Chapter 3 Data transformation

We aim at merging all data into one tidy master data frame within which each observation will correspond to one country and one year.

3.1 Selecting the time range

We hope to keep a sufficiently wide range so as to observe clear change in energy consumption behavior across time, while at the same time reducing missing data for as many countries as possible.

We choose to restrict our multivariate analysis to the narrowest time range. This is exactly the intersection of all ranges : 1990-2019.

We note that this plot does not tell us anything about missing values. Indeed, a given observation might be missing although within the time range of the data set.

3.2 Selecting the variables

We hope to be able to analyze and understand the cross-correlation between energy consumption and human development. To do so, we need the following:

Data indicators for HDI and all its major components, namely: GDP, life_expectancy, years_of_schooling;
Figures for consumption per energy type;
Population data and other country indicators like geographic region.

3.3 Data transformation procedure

Our data transformation works as follows.

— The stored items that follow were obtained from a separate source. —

Relaxed point defects in Ga2Ti5N3 (R-3m)

Each is one defect in a periodic cell, named by the atoms that it adds and removes. Nearby atoms may have rearranged, and its site needn't be the most stable one. Unless it was free, the lattice is the bulk crystal's, which may come from another functional.

One N vacancy (Ga18N26Ti45), relaxed in r2SCAN:
89
Lattice="-2.9984 3.4622 15.6794 -7.4959 -4.3278 15.6794 -1.4992 -0.8656 31.3588" pbc="T T T"
Ti -2.997 -1.73 6.693
Ti -1.5 0.865 6.693
N -1.499 -0.866 7.842
Ga -3.008 -1.737 11.153
Ga -1.495 0.864 11.159
Ti -4.497 -2.596 13.325
Ti -2.999 -0.002 13.3
N -5.993 -3.46 14.434
N -4.497 -0.869 14.434
N -1.501 -0.866 14.449
N -2.991 1.727 14.435
Ti -1.55 0.895 15.619
Ti -7.486 -4.322 15.698
Ti -2.986 -1.724 15.689
Ti -4.497 0.853 15.697
N -4.498 -2.597 16.92
N -2.996 -0.006 16.918
Ti -2.974 1.717 18.031
Ti -5.985 -3.455 18.062
Ti -4.497 -0.88 18.063
Ti -1.524 -0.88 18.067
Ga -7.499 -4.33 20.199
Ga -6 -1.73 20.209
Ga -2.995 -1.729 20.21
Ga -4.497 0.868 20.199
Ti -5.999 -3.463 22.371
Ti -7.495 -0.867 22.366
Ti -4.498 -0.863 22.37
Ti -1.5 -0.866 22.366
Ti -2.999 1.731 22.373
N -7.496 -2.597 23.52
N -4.498 -2.597 23.516
N -5.996 -0.001 23.52
N -2.999 0.001 23.52
Ti -7.496 -4.328 24.672
Ti -5.997 -1.731 24.673
Ti -2.998 -1.731 24.669
Ti -4.497 0.866 24.675
Ga -6.003 -3.466 26.839
Ga -7.495 -0.854 26.833
Ga -4.487 -0.871 26.834
Ga -1.509 -0.871 26.834
Ga -2.997 1.736 26.839
Ti -7.496 -4.328 29.019
Ti -8.994 -1.729 28.98
Ti -5.998 -1.73 28.98
Ti -2.998 -1.731 28.99
Ti -4.5 0.866 28.98
N -7.496 -2.594 30.128
N -4.505 -2.601 30.114
N -6 0.002 30.113
N -2.998 0.008 30.114
Ti -5.946 -3.433 31.299
Ti -2.998 1.672 31.299
Ti -7.495 -0.88 31.369
Ti -4.509 -0.859 31.377
N -8.988 -1.731 32.597
N -6.003 -1.731 32.597
N -2.999 -1.731 32.615
N -4.502 0.871 32.598
Ti -7.496 -2.57 33.746
Ti -4.523 -2.611 33.71
Ti -6.009 0.007 33.743
Ti -2.998 0.029 33.71
Ga -8.982 -3.47 35.885
Ga -6.01 -3.47 35.885
Ga -7.497 -0.869 35.888
Ga -4.495 -0.867 35.879
Ti -7.497 -2.595 38.045
Ti -5.994 -0.002 38.05
N -7.497 -4.328 39.196
N -8.995 -1.731 39.2
N -5.997 -1.73 39.2
N -4.497 0.865 39.2
Ti -5.997 -3.463 40.344
Ti -8.995 -3.462 40.352
Ti -7.496 -0.866 40.352
Ti -4.497 -0.866 40.354
Ga -7.485 -2.602 42.512
Ga -5.996 0.011 42.513
Ti -8.993 -3.462 44.659
Ti -7.495 -0.867 44.659
N -8.993 -1.732 45.807
Ti -7.508 -2.589 47.048
N -8.992 -3.456 48.277
N -7.499 -0.872 48.277
Ti -8.972 -1.744 49.426
Ga -10.495 -2.581 51.564
Ti -10.494 -2.597 56.031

Determine the needed variables from the respective datasets
Create dataframes for each of the datasets that only contains the needed variables and time frames to avoid having an unnecessarily large final dataframe that would slow down analyses

Energy data
GDP data
Life expectancy data
Schooling data
Population data
HDI data

Filter the dataframes on common ISO codes (unique identifiers for countries) such that only countries for which all dataframes match up are selected. We find that there is little to no variance in the countries from the different datasets but that some include geographic regions that are filtered by this procedure as they do not have ISO codes.
Convert previously wide dataframes into a long format such that each row is one unique observation of country and year
Merge all dataframes on their ISO code and year
Add the country names from the library countrycode based on the ISO codes to guarantee a common naming scheme and simplify interpretation.

We use the resulting master_df as our database in all further analyses. Of course, we sometimes have to modify or calculate new variables based on the current question.

variable	dataset
ISO_code	worldbank_country_info
HDI	HDI
population	population
years_of_schooling	un_years_of_schooling
life_expectancy	life_expectancy
GDP	worldbank_gdp
fossil_fuel	owid_energy_data
hydro	owid_energy_data
low_carb	owid_energy_data
nuclear	owid_energy_data
other_renew	owid_energy_data
renew	owid_energy_data
solar	owid_energy_data
wind	owid_energy_data
coal	owid_energy_data
gas	owid_energy_data
oil	owid_energy_data
biofuel	owid_energy_data
primary	owid_energy_data